The United States contends that the Fifth Circuit decision conflicts with a fundamental First Amendment principles that allow the federal government to ‘provide the public with information and to ‘advocate and defend its own policies.’ The government also argues that the injunction imposes unprecedented limits on federal officials’ ability to address matters of public concern, national security, and public health, and that it violates separation-of-powers principles by making federal judges the overseers of the Executive Branch’s communication with private companies.

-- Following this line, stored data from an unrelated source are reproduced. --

## the reaction C2H5* → CH3* + CH2* on Ru(10-15)
harmonic transition-state theory on r2SCAN+rVV10//rev-vdW-DF2 results
remark: the same calculation in rev-vdW-DF2 missed its lab check on barriers
log10 of the forward rate constant in s⁻¹ (200 °C): 2.7
log10 of the forward rate constant in s⁻¹ (300 °C): 4.7
log10 of the forward rate constant in s⁻¹ (400 °C): 6.1
log10 of the backward rate constant in s⁻¹ (300 °C, per site at unit coverages): 0.2

## m-hafnium(IV) oxide, Co_{i}, net spin 0 μB at charge -1 and 1 μB at charge -2
r2SCAN results
remark: a lower electronic state was found; one charge is never the lowest (negative U); one vibration describes it poorly; one charge would lose its carrier to a band; the host also self-traps holes; such values missed their lab check
emission width at 0 K (hole capture at charge -2): 0.40 eV

## 2H-tungsten(IV) selenide, P_{Se}-H_{i} associate, 2H polytype, at the measured lattice, charge 0, C3v symmetry, local vibrational mode: the highest of 4, mainly a stretch of P-H
r2SCAN results
harmonic wavenumber: 2444 cm-1
harmonic wavenumber (D in place of the defect's H): 1756 cm-1

## a-InGaZnO4 (cooling rate 270 K/ps), Zn atom (bonded to 4 O; 3.89 Å from the defect) at an O vacancy holding one H (charge +1; as H on metal; the missing O was bonded to 2 In, 1 Ga and 1 Zn; nearest metals Ga at 1.8 Å, In at 2.2 Å, In at 2.3 Å, Zn at 2.4 Å and In at 3.6 Å)
r2SCAN results
remark: not checked against measurements; a learned potential made the glass; without the cell's charged background, about 0.2 eV higher per unit of positive charge; with the core hole its sign may differ
initial-state Zn 1s binding-energy shift (relative to its element's mean in the defect-free film): 0.07 eV
initial-state Zn 1s binding-energy shift (relative to the same atom without the defect): 0.30 eV

## am-Al2O3 with a surface F concentration of 7.2 at./nm², B atom (bonded to 3 Cl, and to O of the surface) of intact adsorbed BCl3, coverage 0.90 per nm²
r2SCAN ΔSCF on r2SCAN+rVV10 geometries results
remark: its lab check passed, but had no case like this; one small patch, and a learned potential made the glass; the surface is metastable, as it has a lower form; partly dissociated, with a bond stretched by over 18%; at best metastable, as a reacted form is lower; a bond of the surface opens
core-level B 1s binding energy (from the vacuum level of the adsorbate-free surface, calibrated to one measured line): 199.44 eV

## Si nitride Si-N bond cleavage by F⁻ (Si(NH2)2F-NHSiH3 cluster, water as solvent), 6 further explicit waters, etchant at 1 mol/L, associative path
ωB97M-V/SMD//B3LYP-D4 results
remark: this method missed its lab check
electronic energy of the reactant complex relative to the separated reactants: -47.5 kJ/mol
electronic energy of the first transition state relative to the separated reactants (Si-O forms): -23.0 kJ/mol
electronic energy of the first intermediate relative to the separated reactants (adduct): -41.3 kJ/mol
electronic energy of the second transition state relative to the separated reactants (2 H transfers): -6.3 kJ/mol
electronic energy of the second intermediate relative to the separated reactants (adduct): -15.1 kJ/mol
electronic energy of the third transition state relative to the separated reactants (H transfer): -13.2 kJ/mol

## V_O near an interface of Hf0.5Zr0.5O2/SiO2/Si(001), 0.1 Å into the amorphous SiO2 from interface 1, the upper (001) face of Si against SiO2, at a site bonded to 2 Si, Fermi level at the VBM of Si, against O2 molecules
HISS results
remark: one site in one model; not checked against measurements
formation energy (charge 0): 4.82 eV

## pseudomorphic Nb/Rh(111)
r2SCAN+rVV10 results
remark: this method missed its lab check on wetting; the slab's magnetism may be an artefact
energy per atom to add monolayer 1 from the unstrained bulk metal (negative if it wets): 0.08 eV
energy per atom to add monolayer 2 from the unstrained bulk metal: 0.27 eV
energy per atom to add monolayer 3 from the unstrained bulk metal: 0.49 eV
change in surface energy from the first monolayer, against the bulk metal: 0.20 J/m²
binding energy per atom of the first monolayer against free atoms (positive if bound): 6.68 eV
energy per atom to bury the first monolayer under the substrate's top layer: -0.84 eV

## a shorted capacitor of polar (Pca21) ZrO2 (111) between Ru(0001) electrodes, 6 cation planes thick, hcp Ru strained to fit the film, abrupt single-domain model, polarization counted from cubic fluorite
LDA on r2SCAN+rVV10 geometries results
remark: the same calculation in HSE06 missed its lab check
electron barrier (interface that the polarization points away from): 1.34 eV
electron barrier (interface that the polarization points toward): 1.53 eV
hole barrier (interface that the polarization points away from): 2.44 eV
hole barrier (interface that the polarization points toward): 2.24 eV

## W cluster of 6 atoms on the Si(111) surface, each top Si site bearing a single CH3, lowest form found, unreacted with the surface
HSE06+D3(BJ)//r2SCAN+rVV10 results
remark: the same calculation in r2SCAN+rVV10 missed its lab check; the program warned about an electronic state
binding energy per atom against free atoms (positive if bound): 4.25 eV

## cubic iridium (Ir) [Fm-3m], free-standing [110] NW (diameter 1.69 nm), 43 atoms per repeat, 300 K, current along the wire
PBEsol + non-self-consistent spin-orbit coupling on rescaled r2SCAN geometries results
remark: not checked against measurements; the k-mesh may miscount a channel
ballistic conductance (Fermi level shifted by -0.2 eV): 38.4 G₀
ballistic conductance (Fermi level shifted by -0.1 eV): 38.4 G₀
ballistic conductance (Fermi level shifted by +0.1 eV): 37.2 G₀
ballistic conductance (Fermi level shifted by +0.2 eV): 36.4 G₀

## interstitial C near the interface of SiO2 on the polar faces of 4H-SiC, 6.8 Å into the 4H-SiC from interface 1, the Si face, (0001), of 4H-SiC against SiO2, bonded to 1 C + 2 Si at charge +2, bonded to 1 C + 3 Si at charge -2
HSE06 results
remark: one site in one model; a lower state of another sort isn't counted; this method missed its lab check
effective correlation energy U (charge +1): 0.74 eV

## amorphous SiO2 with 4.1 OH per nm², tris(dimethylamino)silane adsorbed, 1.45 nm² cell
optB88-vdW//r2SCAN+rVV10 results
remark: not checked against measurements; one patch of a glass that a learned potential made; the slab has a lower form
molecular adsorption energy (negative if bound): -1.51 eV

## PtSi(011) (Si termination, axes b < a < c) with a CH2CHCH2 adlayer, 1.58 nm² cell
optB88-vdW//rev-vdW-DF2 results
remark: not checked against measurements; the surface itself rearranges
mean formation energy per adsorbate (7.6 per nm², against CH4(g) and H2(g)): 2.81 eV

## gas-phase dissociation MoMeF3 → MoMeF2 + F
r2SCAN-D4//ωB97X-D3(BJ) results
remark: not checked against measurements
bond dissociation energy at 0 K: 5.22 eV

## amorphous SiCN:H with a hydrogen content of 21 at.% (simulation cell Si46N32C26H28), reaction Si-C + HF → Si-F + H-C of one molecule with one Si-C bond, at one 2.03 Å bond picked for a low transition state, with the attacked Si bonded to 2 N and 2 C, and the leaving C to 4 Si at angles of 112°, 121° and 131° to the bond
PBE0-D3(BJ) on r2SCAN+rVV10 geometries results
remark: the glass is a bond-switching model; this glass's gap and easiest reactions may be those of defects
calculated gap of the cell at Γ (before the molecule comes): 4.65 eV
calculated gap of the cell at Γ (with the molecule beside it, before it reacts): 4.59 eV
calculated gap of the cell at Γ (at the transition state): 4.64 eV
calculated gap of the cell at Γ (in the product): 4.88 eV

The United States also makes a threshold legal argument that federal courts lack jurisdiction over the case because the plaintiffs do not have standing to sue. The doctrine of standing requires that plaintiffs must have suffered (or risk imminently suffering) a concrete and particularized injury that is traceable to the opposing party’s alleged wrongdoing and that the court can redress. The doctrine is derived from the requirement in Article III, Section 2, Clause 12 that federal courts may only hear cases or controversies. According to the United States, the plaintiffs lack standing because they did not show that adverse content moderation decisions were fairly traceable to the government or would be resolved by injunctive relief.

The Supreme Court of MN

The United States requested that the Supreme Court stay the lower court injunction that barred the government from certain communications with social media companies while the case is on appeal. In an unsigned order, the Supreme Court granted that request, meaning the United States is not currently under a court-ordered restriction on its communications. Justices Gorsuch and Thomas joined an opinion by Justice Alito dissenting from the grant of a stay and expressing the fear that the decision, although temporary, could be viewed as giving the Government a green light to use heavy-handed tactics to skew the presentation of views on the medium that increasingly dominates the dissemination of news.

  • QUESTIONS PRESENTED:
  • Whether respondents have Article III standing;
  • Whether the government’s challenged conduct transformed private social-media companies’ content-moderation decisions into state action and violated respondents’ First Amendment rights; and
  • Whether the terms and breadth of the preliminary injunction are proper.
  • CONSTITUTIONAL PROVISIONS IMPLICATED:
  • First Amendment
  1. Congress shall make no law respecting an establishment of religion, or prohibiting the free exercise thereof; or abridging the freedom of speech, or of the press; or the right of the people peaceably to assemble, and to petition the Government for a redress of grievances. ↩︎
  2. (The judicial Power shall extend to all Cases, in Law and Equity, arising under this Constitution, the Laws of the United States, and Treaties made, or which shall be made, under their Authority;—to all Cases affecting Ambassadors, other public Ministers and Consuls;—to all Cases of admiralty and maritime Jurisdiction; to Controversies to which the United States shall be a Party;—to Controversies between two or more States; between a State and Citizens of another State, between Citizens of different States,—between Citizens of the same State claiming Lands under Grants of different States, and between a State, or the Citizens thereof, and foreign States, Citizens or Subjects.)